Washington, D.C., Mayor Muriel Bowser (D) reportedly left the city on Thursday amid President Trump’s decision to bring in the National Guard amid his crackdown on crime in the District.
Bowser is visiting Martha’s Vineyard for a family commitment and is set to return to D.C. on Friday, according to reports from Fox 5 DC.
City residents have been protesting the increased presence of law enforcement, and city leaders have condemned Trump’s executive order, which renders the Metropolitan Police Department (MPD) subordinate to White House control.
Local homeless encampments are expected to be cleared out starting at 6 p.m. on Thursday, according to an email from the city’s Interagency Council on Homelessness reviewed by Street Sense, a Washington outlet dedicated to the city’s unhoused population.
“This is federal overreach and not making DC safer. It’s about power.

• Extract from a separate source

A fitted model's guesses for possibly hypothetical materials

Within ML-r2SCAN, Sc₂Nb₆Ga₁₁Au₃ in #186 is found to have a bare plasma frequency ωpl of 2.0 eV.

It’s about instilling fear in cities,” D.C. City Council member Brianne Nadeau (D) wrote in a statement on the social platform X.
“Our Ward 1 community is standing together & looking out for one another. The very heart & soul of our great city is at stake,” she added.
Trump said federal agents were dispatched to combat high crime rates in the nation’s capital, slamming Bowser’s leadership in the process.
“We know how the feelings of crime and perceptions of crime are sometimes different than seeing numbers go down — and we’ve seen numbers go down, let me be clear,” Bowser said after a Tuesday meeting with Attorney General Pam Bondi.
“Over the last two years we have reached a 30-year low [in] violent crime. What the chief and all of us hear from time to time though is that we don’t want any crime,” she added.